Europe launches new coordinating body for open ocean observatories
European scientists are joining forces to better understand oceanic change across the geosphere, biosphere, and hydrosphere. Marking a major milestone, the first Assembly of Members meeting of the European Multidisciplinary Seafloor and water-column Observatory (EMSO) was held September 28-29th in Rome, Italy.
“It’s a well-accepted concept to have stations for observing weather and seismic activity on land, but our planet is mostly ocean. However, efforts to do this kind of work offshore have really matured over the last decade.”, says Professor Paolo Favali of the Istituto Nazionale di Geofisica e Vulcanologia in Rome.
EMSO is a distributed research infrastructure, composed of fixed-point open ocean observatory nodes, whose aim is to provide coherent long-term data sets for research and monitoring. The latest advancement is that EMSO is beginning a new level of organisation as a European Research Infrastructure Consortium (ERIC), a form of governance structure for such activities that allows for longer term strategic management of large scale efforts. The EMSO founding members, and therefore its Assembly of Members, include Italy, France, Greece, Ireland, Portugal, Romania, Spain and United Kingdom, and its coordination office is hosted in Rome.
“Society has an increasing need for improving the availability of high quality data to understanding climate change and geo-hazards. For example the oceans store large quantities of head and carbon dioxide, an important greenhouse gas.” says Dr. Henry Ruhl of the National Oceanography Centre, UK.
EMSO observation data is collected from the ocean’s surface, through the water column to sub-seafloor across geo-hazard, physical, biogeochemical and ecological themes, with various local emphases. EMSO is planning spans from polar to sub-tropical climatic zones and from the Atlantic to the Mediterranean, Sea of Marmara and Black Sea. This offers a broad spectrum of study areas across diverse environments. Critically, the systems can send data to land through seafloor telecommunication cables or satellite connections from surface buoys. Tests sites are also fundamental facilities for testing devices to be incorporated into EMSO nodes.

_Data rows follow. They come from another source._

Simulation summary

According to r²SCAN, orthorhombic HfRuW (Cmcm, no. 63) has a V/N of 17 Å³/atom. At the r2SCAN+rVV10 level, triclinic AsIr2O5 (P-1, no. 2) shows a V/N of 12 Å³/atom.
compound; space group; method; computed band-gap energy [eV]
tetragonal TlBi2O4Cl; No. 123; HSE06; 2.3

Calculated properties

DFT (r2SCAN) gives KBiSSe (space group #8) (remark: doubtful) a m<sub>h</sub>* (harmonic average over directions) of 1.694 m₀.
DFT (PBEsol) gives Cu<sub>2</sub>GeSe<sub>3</sub> (space group #43) (external pressure of 4 GPa) a V/N of 20 A^3/atom. In experiments on Cu2GeSe3 (Cc) at ambient pressure, the volume is 21.48 Å³/atom (293 K, diffraction).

Computed values

CaIrO₃ [R-3] by DFT (r2SCAN) -> bulk elastic modulus 152 GPa [measured: CaIrO3 (Cmcm): bulk modulus 180.2 GPa (powder, in situ x-ray diffraction under pressure)]
CoZn₃ [I4/mmm], (213) facet by r2SCAN+rVV10 -> surface formation energy 1.76 J/m^2
tetragonal LaVO₄ [I4₁/amd] by hybrid DFT (HSE06) -> computed E_g^dir 4.70 eV, calculated density 4.64 g/cm³
KCu₃Ni₃Sc(P₂O₇)₄ [P2] by r2SCAN+U -> formation energy from the elements -2.21 eV atom⁻¹
GaTi₄N₃ [P6₃/mmc] by DFT (r2SCAN) -> modulus of elasticity in shear 158 GPa, Young's modulus of elasticity 381 GPa
Gd₄LuSc₃O₁₂ [P-1] by DFT (r2SCAN) (remark: the magnetic order is undecided) -> maximum magnetic moment on an individual atom 6.84 Bohr magnetons, magnetization 0.00 T, FM stabilisation energy against the most favourable competing order -3 meV per magnetic atom
Ir3Sb3Te8 [Cmcm], (010) surface by RPBE -> RPBE adsorption energy of CO -0.01 eV, RPBE adsorption energy of COOH 0.45 eV, difference in adsorption energies ΔΔE_ads(CO − COOH) at the RPBE level -0.46 eV
CaY₂ZrTe₆ [C2/m] by r2SCAN+rVV10 -> formation energy from the elements -1.50 eV atom⁻¹
LiCdAlP₂ [I2₁2₁2₁] by an optimally tuned hybrid (PBE-based, with a spin-orbit correction) -> computed E_g,dir − E_g,fund (OT hybrid functional) 0.00 eV
BiSi₃Te₆ [C2/m] by r2SCAN+rVV10 -> bulk elastic modulus 19 GPa
Ni2CuAl [P4/mmm] by DFT (r2SCAN) -> modulus of elasticity in shear 91 GPa, Young's modulus of elasticity 235 GPa
CsRbPdTeO₅ [P2₁/m] by DFT (r2SCAN) -> net spin moment 0.00 μ_B/atom
Sr₂AlHF₆ [Pnma], (010) facet by DD-RSH-CAM, as a correction to r2SCAN+rVV10 -> E_vac − E_VBM (DD-RSH-CAM) 8.03 eV, E_vac − E_CBM (DD-RSH-CAM) -0.72 eV
Ag₁₁Cr₆O₂₄ [C2/m] by r2SCAN+U -> volume per atom 13.1 Å³ per atom
Li3CuCd6 [P21/m] by r2SCAN+rVV10 -> elongation of the Wulff polyhedron 1.07, flatness of the Wulff polyhedron 1.05, dominant facet family's share of the equilibrium crystal shape (ECS) area 16 %, ⟨γ⟩_Wulff 0.85 J/m^2, nanoparticle formation energy (size 5 nm) -0.027 eV atom⁻¹, sphericity of the Wulff shape 0.95
IrPt₃Si₂ [I-42d], (100) facet by DFT (r2SCAN) -> surface formation energy 2.10 J/m^2
Ag₆NbP₅N₁₂ [Pc] by r2SCANh -> volume per atom 11.6 Å³ per atom
α-SrSiO₃ [C2/c] by DFT (r2SCAN) -> STH level depth 2.38 eV, hole self-trapping energy 0.90 eV
CoNi₃Pd₂ [C2/m] by DFT (r2SCAN) -> calculated density 10.10 g/cm³, energy relative to competing phases 78 meV per atom, cohesive energy of the solid 4.40 eV atom⁻¹, D(E_F) 0.90 per eV per atom
MoSeCl [P-1] by r2SCAN+rVV10 -> volume per atom 20.9 Å³ per atom
C₂F₄ [P2₁/c] by rev-vdW-DF2 -> formation energy from the elements -1.20 eV atom⁻¹
ZnAlPS [Pmc2₁] by DFT (r2SCAN) -> calculated density 3.21 g/cm³, energy relative to competing phases 11 meV per atom, cohesive energy of the solid 3.71 eV atom⁻¹
BiGa₂O₃F₃ [P31m] by r2SCAN+rVV10 -> computed band gap E_g 4.45 eV
Sr₉Ti₄O₁₇ [I4/mmm], (001) facet by DFT (r2SCAN) -> surface formation energy 0.75 J/m^2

Simulation summary

Ag2TeSe4 [No. 55]
functional: r2SCAN+rVV10
selenium 4p occupation number per atom: 4.4
occupied Se 4p band center relative to the Fermi level: -3.38 eV

Ce3FeInS7 [No. 173]
functional: r2SCAN meta-GGA
cerium 5d occupation number per atom: 1.7
cerium 4f occupation number per atom: 1.2
barycentre of the filled part of the Ce 4f band referenced to the valence band edge Ev: -0.37 eV
iron 3d occupation number per atom: 6.4
barycentre of the filled part of the Fe 3d band referenced to the valence band edge Ev: -3.49 eV
indium 5s occupation number per atom: 0.9

Rb2Tl2PbBr6 [C2/m]
functional: r2SCAN+rVV10
rubidium 4p occupation number per atom: 6.0
barycentre of the filled part of the Rb 4p band referenced to the valence band edge Ev: -9.73 eV
thallium 6s occupation number per atom: 2.0
barycentre of the filled part of the Tl 6s band referenced to the valence band edge Ev: -3.59 eV
thallium 6p occupation number per atom: 0.8
lead 6s occupation number per atom: 2.0

LaY2Pt [No. 63]
functional: r2SCAN meta-GGA
lanthanum 5d occupation number per atom: 2.4
occupied La 5d band center relative to the Fermi level: -1.43 eV
lanthanum 4f occupation number per atom: 0.1
occupied La 4f band center relative to the Fermi level: -1.46 eV
yttrium 4d occupation number per atom: 1.9
occupied Y 4d band center relative to the Fermi level: -1.60 eV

LiLuS₂ (space group R-3m, #166), -4.5% biaxial (0001) strain at constant perpendicular cell length
functional: LDA
m_h* (harmonic average over directions): 0.478 m0
strain-induced change in total energy: 46.23 meV atom⁻¹
average in-plane stress (tensile positive): -9.490 GPa

Fe4MnGa5 (space group P4/mmm)
functional: rev-vdW-DF2
magnetization M: 0.42 μB/atom

InBN2 (space group R3m)
functional: SCAN
m_h* (harmonic average over directions): 0.354 m0

2H-TaSe2 (space group P63/mmc), -1.2% uniaxial strain along [1-100]
functional: r2SCAN
electronic density of states near the Fermi level (within about 0.2 eV): 0.774 states/eV per atom

Co₂NiAl₅ (space group R-3m, #166), at 1.5 gigapascals
functional: MEAM (force field)
cell volume per atom: 14.0 Å^3/atom

Ag₃TeO₃F₃ (space group R3, #146)
functional: r²SCAN+rVV10
remark: doubtful
m_h* (harmonic average over directions): 1.404 m0

AgNCO (space group Cm)
functional: r²SCAN+D3(BJ)
cell volume per atom: 13.8 Å^3/atom

MnIn₂SnO₆ (space group R3, #146)
functional: TPSS
electronic density of states near the Fermi level (within about 0.2 eV): 0.232 states/eV per atom
electron spin polarization in an energy window around E_F: 96.60 %
maximum local spin moment: 4.419 Bohr magnetons

La₄Ni₃PtO₁₀ (space group P-1, #2), (001)-plane biaxial strain: -1%
functional: SevenNet-l3i5 (machine-learned potential)
strain-induced change in total energy: 1.348 meV atom⁻¹
average in-plane stress (tensile positive): -1.532 GPa

C₁₀H₁₀Cl₄N₂Pt (space group C2/m, #12), at 1.5 gigapascals
functional: rVV10
remark: without LO-TO splitting
ω_max(Γ): 3164 cm^-1

Hf₂Fe₂Ir₂AlGa (space group P-4m2, #115)
functional: LAK
remark: doubtful: it includes the strain energy of another functional's geometry
enthalpy of formation: -0.59 eV per atom

Hf₄Ru₃Co (space group Pmmm, #47)
functional: LDA
electronic density of states near the Fermi level (within about 0.2 eV): 0.600 states/eV per atom
maximum local spin moment: 0.000 Bohr magnetons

DFT results

Mn4Co3Ni (space group Fmm2, orthorhombic) was studied in MACE-MPA-0 (machine-learned potential), where its shear modulus (Hill average) equals 91.97 GPa, its Young's modulus (Hill average) equals 203.9 GPa, its highest zone-centre vibration of the computed cell equals 250.3 cm⁻¹, its Poisson's ratio (Hill average) equals 0.108, its longitudinal speed of sound in a polycrystal equals 4.921 km/s and its transverse speed of sound in a polycrystal equals 3.262 km/s.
Computed values

| formula | space group | functional | mean density of states in a window of roughly ±0.4 eV centred on E<sub>F</sub> [states/eV per atom] |
|---|---|---|---|
| C3 Pb7 Si2 | P3m1 | DFT (r2SCAN) | 0.373 |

crystal	space group	case	theory	remark	result
splitting of CH$_{2}$CO* into co-products CH$_{2}$* and CO* on the (0001) face of cobalt	-	-	optB88-vdW//rev-vdW-DF2	not checked against measurements	ΔE$_{rxn}$ (species adsorbed separately) -0.59 eV
gas-phase ligand-exchange pathway from Ir(acac)(CO)$_{2}$ + SiH$_{2}$Cl$_{2}$ to IrCl(CO)$_{2}$ + SiH$_{2}$ClOC(CH$_{3}$)(CHC(CH$_{3}$)(O))	-	acac: acetylacetonate	transition-state theory with Eckart tunneling on PW6B95-D3(BJ)//ωB97X-D3(BJ)	not checked against measurements	log10 rate constant (cm3 molecule-1 s-1, 100 °C, high-P limit) -27.1; log10 rate constant (cm3 molecule-1 s-1, 200 °C, high-P limit) -24.6; log10 rate constant (cm3 molecule-1 s-1, 300 °C, high-P limit) -23.0; log10 rate constant (cm3 molecule-1 s-1, 400 °C, high-P limit) -21.8
S-covered Al(111) at a coverage of 1.2 S atoms/nm², starting from the clean surface	-	A = 0.83 nm² per surface cell	rev-vdW-DF2//r2SCAN+rVV10	r2SCAN+rVV10 missed its lab check on level shifts	electron work function 4.38 eV; Δφ vs. the unmodified surface 0.14 eV
antipolar orthorhombic (Pbca) Hf0.5Zr0.5O2 with Si on 12.5% of the cation sites	-	stress-free, one quasi-random Hf14Zr14Si4O64 cell	LDA	not checked against measurements	min(a$_{pc}$, b$_{pc}$, c$_{pc}$) 4.963 Å; b$_{pc}$ (a$_{pc}$ ≤ b$_{pc}$ ≤ c$_{pc}$) 5.008 Å; largest pseudocubic lattice parameter 5.148 Å
alpha-quartz O$_{2}$Si	-	C–vacancy complex (C$_{\mathrm{Si}}$–Va$_{\mathrm{O}}$), charge +2, atom: O with 1 C at 1.29 Å and 1 Si at 1.73 Å, 1.3 Å from the defect	r2SCAN ΔSCF	such values missed their lab check; an unsure alignment	O 1s core-level shift relative to the perfect crystal 3.61 eV; initial-state term of ΔE$_{B}$(O 1s) (defective minus perfect crystal) 3.70 eV
the reaction Nb(CO)2* → Nb(CO)* + CO* on Si-terminated NbSi2(10-12)	-	-	rev-vdW-DF2	this method puts whole depositions too far uphill; the surface itself rearranges	ΔE$_{rxn}$ (species adsorbed separately) -0.14 eV
hydrogenated amorphous silicon carbonitride (SiCN:H) with 39% H (modelled as Si36N22C28H54)	-	reaction Si-CH3 + H2O → Si-OH + CH4 of one molecule with one Si-CH3 bond, at one 1.86 Å bond picked as typical, with the attacked Si bonded to 2 N and 2 C, and the leaving C to 3 H and 1 Si at angles of 110°, 110° and 113° to the bond	PBE0-D3(BJ) on r2SCAN+rVV10 geometries	not checked against measurements; the glass is a bond-switching model	initial-state energy (molecule next to the bond) referenced to the free gas and the bare glass -0.47 eV
4H-SiC	P63mc	interstitial Au, net spin 1 μB at charge 0 and 0 μB at charge -1, in a metastable form at charge 0	DD-r2SCAN	one charge is never the lowest (negative U)	(0/-) defect level above the top of the valence band 2.36 eV; (0/-) defect level below the bottom of the conduction band 1.14 eV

DFT results

| Crystal | Space group | Theory | Remark | Computed band gap [eV] | measured |
|---|---|---|---|---|---|
| Er2ZnS4 | Pnma | HSE06 | 4f levels left out | 3.35 | - |
| NaZnGe | P-6m2, no. 187 | r2SCAN | - | 0.00 | - |
| tetragonal ZnP2 | - | HSE06 | - | 2.16 | band gap = 2.21 eV (optical spectra) |
| Sm2As4O9 | P-1, no. 2 | HSE06 | 4f levels left out | 4.43 | - |
| Ca7HgGe16O40 | P1 | HSE06 | - | 4.21 | - |
| delafossite CuTaN2 | R-3m | HSE06 | - | 1.52 | optical gap = 1.5 eV (powder, diffuse reflectance) |
| CdAlSbSe | Pmn21, no. 31 | HSE06 | - | 1.43 | - |
| CaHg2Te3 | Cc | G0W0 with spin-orbit coupling | - | 0.81 | - |
| NaCa2IO6 | P21/c, no. 14 | HSE06 | - | 5.05 | - |
| NaMgBO3 | C2/c | HSE06 | - | 5.54 | - |
| CuInSnS4 | I-4 | HSE06 | - | 1.80 | CuInSnS4 (I-4): band gap = 1.4 eV (nanostructure, UV-vis absorption) |
| Ba3In2P4 | C2/c, no. 15 | DD-r2SCANH with spin-orbit coupling | - | 2.03 | - |
| Ga2TeS | P-6m2, no. 187 | HSE06 | - | 0.67 | - |
| Ba5OS4 | R-3m, no. 166 | DD-r2SCANH with spin-orbit coupling | - | 3.83 | - |
| Er3GaS6 | Pnnm | HSE06 | 4f levels left out | 1.74 | Er3GaS6 (Cmc21): band gap = 3.08 eV (powder, optical absorption edge) |
| Rb3Na(O2)4 | I-42m, no. 121 | r2SCAN+rVV10 | - | 0.75 | - |
| Hg4Te2SeS | I-42m, no. 121 | HSE06 | - | 0.00 | - |
| Ca2In2S5 | P-3m1 | G0W0 with spin-orbit coupling | - | 2.19 | - |
| SrFeTeO6 | C2, no. 5 | r2SCAN+rVV10 | - | 0.86 | - |
| CdZn4S5 | I-4, no. 82 | HSE06 | - | 3.04 | CdZn4S5 (alloy, F-43m): band gap = 3.25 eV (film, 190 nm, optical absorption) |
| Ba3Ge2Se7 | P21/c, no. 14 | r2SCAN+rVV10 | - | 2.02 | - |
| monoclinic SrAl2O4 | - | DD-r2SCANH with spin-orbit coupling | - | 8.01 | optical gap = 6.5 eV (onset of fundamental absorption in VUV spectra) |
| Ni3S8 | R-3 | r2SCAN | - | 0.00 | - |
| Ce2W2Si2C | C2/m, no. 12 | r2SCAN | - | 0.00 | - |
Computed values

compound  symmetry  theory  ⟨dNN⟩ (Zr site, 14-fold coordination) [angstrom]
Zr10PdPt  C2/m  r²SCAN  3.243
DFT results

## ZrIr2Co (space group C2/m)
DFT (PBEsol) results
N(E) within ~0.4 eV of E_F: 0.977 states/eV per atom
Calculations on F48KNbPd7Zn7 [P1, #1] with PBEsol yield a volume of 12.8 Å³ per atom.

Simulation summary

According to r2SCAN+rVV10, orthorhombic lithium aluminum diselenide (Pna21) has a volume of 23 Å³/atom.
According to r2SCAN meta-GGA, monoclinic Y2Ir2Si (C2/c) has a volume of 20 Å³/atom.
According to r2SCAN meta-GGA, GePN3 (P21) has a volume of 12 Å³/atom.
According to r2SCAN meta-GGA, tetragonal Th3OsC3 (P4/mmm) has a volume of 19 Å³/atom.
As measured, LiSrAs (Pnma) has a volume of 23.13 Å³/atom (295 K, diffraction). According to HSE06 hybrid DFT, LiSrAs (Pnma) has a volume of 23 Å³/atom.
At the r2SCAN meta-GGA level, tetragonal Cu2BeSiS4 (I-42m) shows a volume of 17 Å³/atom.
According to r2SCAN meta-GGA, tetragonal Na2MgGeTe4 (I-42m) has a volume of 30 Å³/atom.
At the r2SCAN meta-GGA level, Nb6Co16Ge7 (Fm-3m) shows a volume of 13 Å³/atom.
According to r2SCAN meta-GGA, tetragonal TiMnH4 (P4/mmm) has a volume of 7 Å³/atom.
At the r2SCAN meta-GGA level, Sr4Ni3O9 (P321) shows a volume of 12 Å³/atom.
According to r2SCAN meta-GGA, Mn2Ni (Pnma) has a volume of 13 Å³/atom.
When Fe2O3 (R-3c) is measured, the volume is 10.06 Å³/atom (diffraction). At the r2SCAN meta-GGA level, alpha-diiron trioxide shows a volume of 10 Å³/atom.
At the r2SCAN meta-GGA level, tetragonal Sr2CuO2Se (P4/mmm) shows a volume of 18 Å³/atom.
At the HSE06 hybrid DFT level, monoclinic RbRh5S8 (C2/m) shows a volume of 19 Å³/atom.
When K2Te (Fm-3m) is measured, the volume is 45.15 Å³/atom (diffraction). According to r2SCAN+rVV10, cubic dipotassium telluride (Fm-3m) has a volume of 45 Å³/atom.
According to r2SCAN meta-GGA, monoclinic molybdenum tetraphosphide (C2/c) has a volume of 16 Å³/atom.
According to r2SCAN meta-GGA, hexagonal ZrFe3 (P63/mmc) has a volume of 14 Å³/atom.
According to r2SCAN+rVV10, tetragonal Cu2GaBS4 (I-42m) has a volume of 16 Å³/atom.
At the r2SCAN meta-GGA level, TiSn4O10 (P-1) shows a volume of 12 Å³/atom.
At the r2SCAN+rVV10 level, orthorhombic La2SnSe5 (Pbam) shows a volume of 26 Å³/atom.
Experiment gives Na2Ti3O7 (P21/m) a volume of 12.16 Å³/atom (diffraction). According to r2SCAN meta-GGA, Na2Ti3O7 (P21/m) has a volume of 12 Å³/atom.
At the r2SCAN meta-GGA level, GeSi7 (R3m) shows a volume of 20 Å³/atom.
Experiment gives SeO2 (P42/mbc) a volume of 14.65 Å³/atom (173 K, diffraction). According to r2SCAN meta-GGA, α-selenious anhydride has a volume of 15 Å³/atom.
At the r2SCAN+rVV10 level, Cs2PbBr4 (I4/mmm) shows a volume of 44 Å³/atom.
At the r2SCAN meta-GGA level, tetragonal Mn7GaN2 (P4/mmm) shows a volume of 12 Å³/atom.
According to r2SCAN+rVV10, tetragonal LiCu2SbS4 (I-42m) has a volume of 20 Å³/atom.
At the r2SCAN meta-GGA level, rhombohedral MgNi3H6 (R-3m) shows a volume of 7 Å³/atom.
In experiments on WCo3 (P63/mmc), the volume is 11.69 Å³/atom (diffraction). According to r2SCAN meta-GGA, χ-WCo3 has a volume of 12 Å³/atom.
According to r2SCAN meta-GGA, orthorhombic Tb3Ni6Sn5 (Immm) has a volume of 18 Å³/atom.
Experimentally, CdIn2Te4 (I-4) has a volume of 34.10 Å³/atom (diffraction). According to HSE06+D3, defect chalcopyrite cadmium indium telluride (I-4) has a volume of 34 Å³/atom.
At the r2SCAN meta-GGA level, orthorhombic HoMnSi (Pnma) shows a volume of 19 Å³/atom.
In experiments on SrY2O4 (Pnma), the volume is 14.58 Å³/atom (diffraction). At the HSEsol level, SrY2O4 (Pnma) shows a volume of 14 Å³/atom.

With observatory initiatives from Canada, USA, Japan, China, Taiwan and Australia, EMSO rides a global wave of understanding that ocean processes drive our planet. EMSO also represents a fundamental contribution to the long-term vision of the Global Ocean Observing System (GOOS). It will contribute direct oceanic observations for the EU Global Monitoring for Environment and Security Initiative, COPERNICUS, and is aligned with the challenges and key priorities of the EU Marine Strategy Framework Directive (MSFD). The data collected by EMSO will also support policy and legislation of organisations such as the Intergovernmental Panel on Climate Change (IPCC), the United Nations Environment Programme (UNEP) and the Group on Earth Observation (GEO), just to mention a few. Importantly, EMSO also joins with other ERIC efforts such as the Integrated Carbon Observing System (ICOS).
EMSO is forging ahead through the next challenge in Earth-Ocean Science: How to co-ordinate ocean data acquisition, analysis and response across provincial, national, regional, and global scales. It not only brings together countries and disciplines, but also allows the pooling of resources and coordination to assemble harmonised data into a comprehensive regional ocean picture which it then makes openly available to researchers and stakeholders worldwide.